A book of great ambition, Sarah M. Broom’s The Yellow House tells a hundred years of her family and their relationship to home in a neglected area of one of America’s most mythologized cities. This is the story of a mother’s struggle against a house’s entropy, and that of a prodigal daughter who left home only to reckon with the pull that home exerts, even after the Yellow House was wiped off the map after Hurricane Katrina. The Yellow House expands the map of New Orleans to include the stories of its lesser known natives, guided deftly by one of its native daughters, to demonstrate how enduring drives of clan, pride, and familial love resist and defy erasure. Located in the gap between the “Big Easy” of tourist guides and the New Orleans in which Broom was raised, The Yellow House is a brilliant memoir of place, class, race, the seeping rot of inequality, and the internalized shame that often follows. It is a transformative, deeply moving story from an unparalleled new voice of startling clarity, authority, and power.

Judges Citation
If Sarah M. Broom’s The Yellow House was simply an indictment of state sanctioned terror on the Gulf Coast, it would be a stunning literary achievement. Broom however shows us that such an account without breathtaking rendering of family and environment is, at best, brittle.  The Yellow House uses reportage, oral history, and astute political analysis to seep into the generational crevices, while reveling and revealing the choppy inheritances rooted in one family in the neighborhood of New Orleans East.

Other non-fiction finalists this year were:
--What You Have Heard is True: A Memoir of Witness and       Resistance by Carolyn Forché
--The Heartbeat of Wounded Knee: Native America from 1890 to the Present by David Treuer
--Solitary by Albert Woodfox with Leslie George
--Thick: And Other Essays by Tressie McMillan Cottom

About the Author
Sarah M. Broom is a writer whose work has appeared in the New Yorker, The New York Times Magazine, The Oxford American, and O, The Oprah Magazine among others.
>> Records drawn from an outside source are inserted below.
Q: What does EAM (force field) give for CuPt4 in I4/m?
A: The lowest q = 0 optical phonon frequency ν_opt (minus sign if imaginary) is 93.60 cm^-1.

Task: estimate the rev-vdW-DF2 result for WPt2 in Immm, orthorhombic (at 8 gigapascals).
Answer: lowest q = 0 optical phonon frequency ν_opt (minus sign if imaginary) 115.0 cm^-1

Q: What does PET-MAD-S 1.6 (machine-learned potential) give for HfMo2N2 in Immm, orthorhombic?
A: The lowest q = 0 optical phonon frequency ν_opt (minus sign if imaginary) is 129.9 cm^-1.

Task: estimate the PET-OMat-S (machine-learned potential) result for Sc2GaP in Cmcm, orthorhombic.
Answer: lowest q = 0 optical phonon frequency ν_opt (minus sign if imaginary) 76.92 cm^-1

Task: estimate the SevenNet-0+D3(BJ) (machine-learned potential) result for Zn5S4Te in R3m, rhombohedral (at 4.5 gigapascals).
Answer: lowest q = 0 optical phonon frequency ν_opt (minus sign if imaginary) 17.87 cm^-1

Q: What does PET-OMAD-S (machine-learned potential) give for InAlSb2 in P-4m2, tetragonal?
A: The lowest q = 0 optical phonon frequency ν_opt (minus sign if imaginary) is 41.40 cm^-1.

Task: estimate the GAM result for Li3TaO4 in I-42m, tetragonal.
Answer: lowest q = 0 optical phonon frequency ν_opt (minus sign if imaginary) 246.0 cm^-1, mean high-frequency relative permittivity 2.940, orientationally averaged refractive index in the long-wavelength limit 1.715 and optical anisotropy Δn (ne − no) -0.010

Q: What does r2SCAN meta-GGA give for MoSi2 in Cmcm, orthorhombic?
A: The lowest q = 0 optical phonon frequency ν_opt (minus sign if imaginary) is 149.4 cm^-1.

Task: estimate the PET-MAD-S 1.6 (machine-learned potential) result for CsLaO2 in R-3m, rhombohedral.
Answer: lowest q = 0 optical phonon frequency ν_opt (minus sign if imaginary) 52.65 cm^-1, direction-averaged lattice contribution to the thermal conductivity at 300 K 5.521 W/m-K, lattice contribution to the thermal conductivity normal to the c axis at 300 K 6.146 W/m-K, c-axis lattice thermal conductivity at 300 K 4.273 W/m-K and κl,avg (300 K, no isotope scattering) 5.522 W/m-K

Q: What does DFT (PBEsol) give for TiSi3C4 in P3m1, trigonal (+1.6% strain applied along the [0001] axis)?
A: The lowest q = 0 optical phonon frequency ν_opt (minus sign if imaginary) is 103.7 cm^-1, the direction-averaged lattice contribution to the thermal conductivity at 300 K is 121.5 W/m-K, the lattice contribution to the thermal conductivity normal to the c axis at 300 K is 160.0 W/m-K, the c-axis lattice thermal conductivity at 300 K is 44.59 W/m-K and the κl,avg (300 K, no isotope scattering) is 136.4 W/m-K.

Task: estimate the vdW-DF3-opt2 result for PtS2Cl2 in C2/m, monoclinic (+2.4% strain applied along the [010] axis).
Answer: lowest q = 0 optical phonon frequency ν_opt (minus sign if imaginary) 99.93 cm^-1

Q: What does DFT (PBEsol) give for InGaV2O8 in C2/m?
A: The lowest q = 0 optical phonon frequency ν_opt (minus sign if imaginary) is 121.7 cm^-1.

Q: What does EAM (force field) give for Co4Pd in Immm?
A: The lowest q = 0 optical phonon frequency ν_opt (minus sign if imaginary) is 92.66 cm^-1.

Task: estimate the HSE06 hybrid DFT result for GaRhF6 in R-3, rhombohedral.
Answer: lowest q = 0 optical phonon frequency ν_opt (minus sign if imaginary) 144.2 cm^-1

Task: estimate the r2SCAN meta-GGA result for TaNbAsN in Pc, monoclinic.
Answer: lowest q = 0 optical phonon frequency ν_opt (minus sign if imaginary) 121.2 cm^-1

Q: What does MACE-MPA-0+D3(BJ) (machine-learned potential) give for ε-InSe?
A: The lowest q = 0 optical phonon frequency ν_opt (minus sign if imaginary) is 17.01 cm^-1.

Task: estimate the rVV10 result for BaAs2Te4 in R-3m, rhombohedral.
Answer: lowest q = 0 optical phonon frequency ν_opt (minus sign if imaginary) 28.75 cm^-1

Task: estimate the DFT (PBEsol) result for NbAu4 in I4/m, tetragonal (-2.4% strain applied along the [001] axis).
Answer: lowest q = 0 optical phonon frequency ν_opt (minus sign if imaginary) 80.50 cm^-1

Task: estimate the PET-MAD-S 1.6 (machine-learned potential) result for In4AlSb5 in I-4.
Answer: lowest q = 0 optical phonon frequency ν_opt (minus sign if imaginary) 51.80 cm^-1

Task: estimate the MACE-MPA-0 (machine-learned potential) result for B11 TiAg in P4/nmm, tetragonal (ε = +2.4% along [110], all other strain components zero).
Answer: lowest q = 0 optical phonon frequency ν_opt (minus sign if imaginary) 77.49 cm^-1

Task: estimate the PET-OMAD-S (machine-learned potential) result for VTa4MoC6 in P-3m1, trigonal.
Answer: lowest q = 0 optical phonon frequency ν_opt (minus sign if imaginary) 69.86 cm^-1

Task: estimate the PET-OMAD-S (machine-learned potential) result for TiAl in Pmma, orthorhombic.
Answer: lowest q = 0 optical phonon frequency ν_opt (minus sign if imaginary) 102.1 cm^-1

Q: What does r2SCAN meta-GGA give for Sr2ScNbO6 in C2/m, monoclinic (+1.2% [001]/[010] shear strain)?
A: The lowest q = 0 optical phonon frequency ν_opt (minus sign if imaginary) is 60.95 cm^-1, the mean high-frequency relative permittivity is 4.511 and the orientationally averaged refractive index in the long-wavelength limit is 2.124.

Task: estimate the PET-OMat-S (machine-learned potential) result for TiMo7 in P4/mmm (-1% biaxial strain in the (001) plane).
Answer: lowest q = 0 optical phonon frequency ν_opt (minus sign if imaginary) 148.7 cm^-1

Task: estimate the HSE06 hybrid DFT result for LaYCo2Ge2Si4 in Amm2, orthorhombic.
Answer: lowest q = 0 optical phonon frequency ν_opt (minus sign if imaginary) 101.0 cm^-1

Q: What does PET-OMat-S (machine-learned potential) give for BaRhCoAs2 in I-4m2, tetragonal?
A: The lowest q = 0 optical phonon frequency ν_opt (minus sign if imaginary) is 76.90 cm^-1.

Q: What does r2SCAN meta-GGA give for Bi2O2Se in I4/mmm (+1% uniaxial strain along [001])?
A: The lowest q = 0 optical phonon frequency ν_opt (minus sign if imaginary) is 13.30 cm^-1.

Task: estimate the r2SCAN meta-GGA result for rhombohedral perovskite KNbO3 (-1% (11-20) biaxial strain).
Answer: lowest q = 0 optical phonon frequency ν_opt (minus sign if imaginary) 176.4 cm^-1, mean high-frequency relative permittivity 4.976 and orientationally averaged refractive index in the long-wavelength limit 2.231
Measurements on unstrained KNbO3 (Amm2) find an electronic permittivity of 4.69 and a refractive index of 2.33 (at 633 nm).

Task: estimate the DFT (PBEsol) result for IrCu2Al in I4/mmm.
Answer: lowest q = 0 optical phonon frequency ν_opt (minus sign if imaginary) 142.1 cm^-1

Task: estimate the PET-OMAD-S (machine-learned potential) result for Ga3AlPBi3 in Pmm2, orthorhombic (keeping the Ga3AlPSb3 lattice).
Answer: lowest q = 0 optical phonon frequency ν_opt (minus sign if imaginary) 15.41 cm^-1

Task: estimate the DFT (PBEsol) result for BaZnBiH in P3m1, trigonal.
Answer: lowest q = 0 optical phonon frequency ν_opt (minus sign if imaginary) 87.40 cm^-1

Task: estimate the PET-OMat-S (machine-learned potential) result for KBeSb in P63/mmc, hexagonal.
Answer: lowest q = 0 optical phonon frequency ν_opt (minus sign if imaginary) 44.27 cm^-1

A native New Orleanian, she received her Masters in Journalism from the University of California, Berkeley in 2004. She was awarded a Whiting Foundation Creative Nonfiction Grant in 2016 and was a finalist for the New York Foundation for the Arts Fellowship in Creative Nonfiction in 2011. She has also been awarded fellowships at Djerassi Resident Artists Program and The MacDowell Colony. She lives in New York state.

Editorial Reviews
…Broom's extraordinary, engrossing debut…pushes past the baseline expectations of memoir as a genre to create an entertaining and inventive amalgamation of literary forms. Part oral history, part urban history, part celebration of a bygone way of life, The Yellow House is a full indictment of the greed, discrimination, indifference and poor city planning that led her family's home to be wiped off the map. It is an instantly essential text, examining the past, present and possible future of the city of New Orleans, and of America writ large…The Yellow House is a book that triumphs much as a jazz parade does: by coming loose when necessary, its parts sashaying independently down the street, but righting itself just in the nick of time, and teaching you a new way of enjoying it in the process.

The New York Times Book Review - Angela Flournoy

Esoterica:
How many titles are submitted for the National Book Award?
In 2018, 1,637 titles were submitted for consideration for the National Book Award. Of these titles, 368 were for Fiction, 546 were for Nonfiction, 246 were for Poetry, 142 were for Translated Literature, and 325 were for Young People’s Literature.